An item reported the arrival at Flushing on the evening of the Saturday of the tug Bec d’Ambres and the dredger Garonne build by the shipyard [Conrad] of Thomas Figee at Haarlem and which came through inland fairways.(1) Both nice looking ships were build for the firm Vernaudan frères et Cie de Bordeaux for which harbour they shortly were to depart. The Garonne was build like a steamships and not in the usual Dutch square shape and fitted out with two screws she had her own propulsions. This was to done to improve her seaworthiness and to prevent the disaster like the dredger which sunk during heavy weather and which was towed to France by the President King en Washington .
Note
1. Both vessels were not mentioned in the newspaper Haarlem ’s Dagblad in contrary to the above mentioned disaster. The edition dated Monday 14 December 1885 referred to a tiding from Flushing a day earlier that the tug President Kint returned from sea reporting that the steam dredger Margaux with which she left 2 December Flushing fro Bordeaux last Tuesday was sunk due to heavy seas in the Channel. Her two crew members drowned. The edition dated 14 July published an item dated 13 July that the Thursday before the new dredger rigged like a schooner had done her trials at the North Sea . The Middelburgsche Courant dated 12 December confirmed this tiding brought back with the Belgian tug President Kind. The disaster found place on 20 miles distance of Ones sand (Ouessant). On 28 December arrived the same tug safely at Brest underway to Pauillac with the steam dredger Contenac.
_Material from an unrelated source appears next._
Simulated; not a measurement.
{"formula": "AlN", "space_group": "F-43m", "property": "the optical frequencies, with the atoms that move in each", "method": {"name": "lattice dynamics at Γ, starting from the crystal as relaxed in RPBE", "program": "our DFT code", "run_in": "RPBE", "as_run": ["Our DFT code calculated the vibrations at Γ by perturbation theory in RPBE, for the relaxed crystal."], "in_general": "The harmonic frequencies at the zone centre of the primitive cell are calculated in the ground state's own method and magnetic order, for a metal or an insulator. They leave out the longitudinal shift, anharmonicity and the rest of the zone, so they can't show that a crystal is stable. Against 15 or more crystals' measurements, r²SCAN's and HSE06's highest frequency was typically 2 or 3% off, more if soft. Our DFT code gives the force constants, or VASP the forces on displaced atoms, from which our own scripts take them. The scripts impose the crystal's symmetry and the acoustic sum rule, and find the modes."}, "notes": ["Our DFT code calculated the vibrations at Γ by perturbation theory in RPBE, for the relaxed crystal."], "values": {"lowest_optical_vibration_at_Γ_in_cm⁻¹": 623, "highest_vibration_at_Γ_without_the_longitudinal_shift_in_cm⁻¹": 623}, "structure": {"cell": {"a": 4.43}, "sites": [["Al", "4a", 0, 0, 0], ["N", "4c", 0.25, 0.25, 0.25]], "relaxed_in": "RPBE", "starting_structure": "a calculated one from the Materials Cloud three-dimensional crystals database, as copied in the data set Massive Atomic Diversity"}, "notes_on_the_results": {"notes": ["Optical vibrations at Γ in cm⁻¹: 623 (×3). Its kinetic energy is 66% N and 34% Al. In a polar crystal these are the transverse frequencies.", "Each element's frequency in cm⁻¹, if one of its atoms moved in every primitive cell, all in step, with the other atoms held, as a root mean square over sites and directions: Al 364 and N 505. That leaves out the forces between an atom and its own copies, the nearest 3.1 Å away, so an atom that moved alone could be far faster. The root mean square of all the frequencies at Γ, with the three acoustic ones as zero, is 440 cm⁻¹."]}, "run_times": {"this_calculation": ["Our DFT code, RPBE DFPT Γ-point phonons with their ground state (2 atoms, 432 k-points): 2 s on 4 vCPUs (Intel Xeon)."]}}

The Belgian Ships Archive 2011, 2e jaargang April-June supplied more details about this tug belonging to the Spciété de remorquage à hélice. She was iron build in 1872 at the shipyard of Janssen&Schmilinsky at Hambrug, Germany with yard number 65, a gross tonnage of 187 tons, a net tonnage of 26 tons and as dimensions 34,02 x 6,55 x 3,46 metres or 110’8”x 22’0”x 11’3”. The engine supplied 89 nhp or 200 ihp allowing a speed of 6-9 knots. Finally broken up in 1929.